AIM OF THE EXERCISE:
According to the article about "The Chosen," which company is distributing the Christmas special?

SOURCE DOCUMENT:
= Beginning of Section =

Starting Dec. 1, about 1,700 theaters will feature screenings of a “Chosen” Christmas special, including musical performances and a new episode in which Mother Mary (a series character played by Vanessa Benavente) flashes back to her son’s birth. Distributor Fathom Events, known for one- or two- day releases of classic movies, live opera and other specialty fare, expanded the “Chosen” event to 10 days. Ticket sales are approaching $6 million so far, putting “Christmas with ‘The Chosen’” on track to be Fathom’s bestseller ever, according to chief executive Ray Nutt.

Crowdfunded colossus
Other movie and TV producers have tapped die-hard fans to cover their budgets, but those projects were small and fleeting by comparison. The record for crowdfunded entertainment was once held by the cult comedy TV series “Mystery Science Theater 3000,” which raised about $6 million on Kickstarter for one revival season. Season 3 of “The Chosen” is set to start shooting in March with a budget of $18 million, up from $12 million for season 2. ...

Mr. Jenkins says he draws on secular sources, too. Binge-watching the kaleidoscopic HBO crime drama “The Wire” convinced him to delve into the sociopolitical worlds of Romans and Pharisees. He borrowed the idea of delaying Jesus’ entrance in the series from “The West Wing,” in which the president doesn’t show up until the end of the first episode. ...

= End of Section =

DATA EXTRACTS:
= Beginning of Section =

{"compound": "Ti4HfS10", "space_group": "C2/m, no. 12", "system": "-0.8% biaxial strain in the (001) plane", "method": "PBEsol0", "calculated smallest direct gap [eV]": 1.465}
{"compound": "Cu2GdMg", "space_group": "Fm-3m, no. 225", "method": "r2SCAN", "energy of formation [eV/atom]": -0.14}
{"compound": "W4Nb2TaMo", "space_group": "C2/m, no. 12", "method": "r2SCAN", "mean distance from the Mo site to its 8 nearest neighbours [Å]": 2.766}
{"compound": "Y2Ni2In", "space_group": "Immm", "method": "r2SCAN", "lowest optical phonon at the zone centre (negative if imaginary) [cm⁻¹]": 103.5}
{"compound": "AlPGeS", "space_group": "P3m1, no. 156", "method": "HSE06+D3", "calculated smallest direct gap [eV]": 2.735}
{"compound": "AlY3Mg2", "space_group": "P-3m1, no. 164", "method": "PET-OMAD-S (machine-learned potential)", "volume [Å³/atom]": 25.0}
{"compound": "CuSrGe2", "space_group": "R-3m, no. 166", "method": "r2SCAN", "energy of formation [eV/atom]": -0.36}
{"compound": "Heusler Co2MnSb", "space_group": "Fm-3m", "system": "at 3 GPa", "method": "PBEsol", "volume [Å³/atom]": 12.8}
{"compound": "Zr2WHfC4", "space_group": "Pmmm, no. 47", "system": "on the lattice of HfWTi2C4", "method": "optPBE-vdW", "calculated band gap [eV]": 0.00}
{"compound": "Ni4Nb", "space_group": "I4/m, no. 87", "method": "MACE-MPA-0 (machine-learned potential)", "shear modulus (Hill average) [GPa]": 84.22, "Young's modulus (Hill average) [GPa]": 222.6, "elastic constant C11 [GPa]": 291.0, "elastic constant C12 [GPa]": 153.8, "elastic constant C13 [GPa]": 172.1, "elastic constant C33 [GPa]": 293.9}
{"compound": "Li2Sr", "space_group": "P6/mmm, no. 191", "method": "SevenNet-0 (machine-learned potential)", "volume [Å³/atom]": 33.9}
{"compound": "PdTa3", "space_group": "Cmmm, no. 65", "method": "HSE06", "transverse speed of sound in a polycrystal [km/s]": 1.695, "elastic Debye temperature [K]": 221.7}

= End of Section =

TASK RESPONSE:
Fathom Events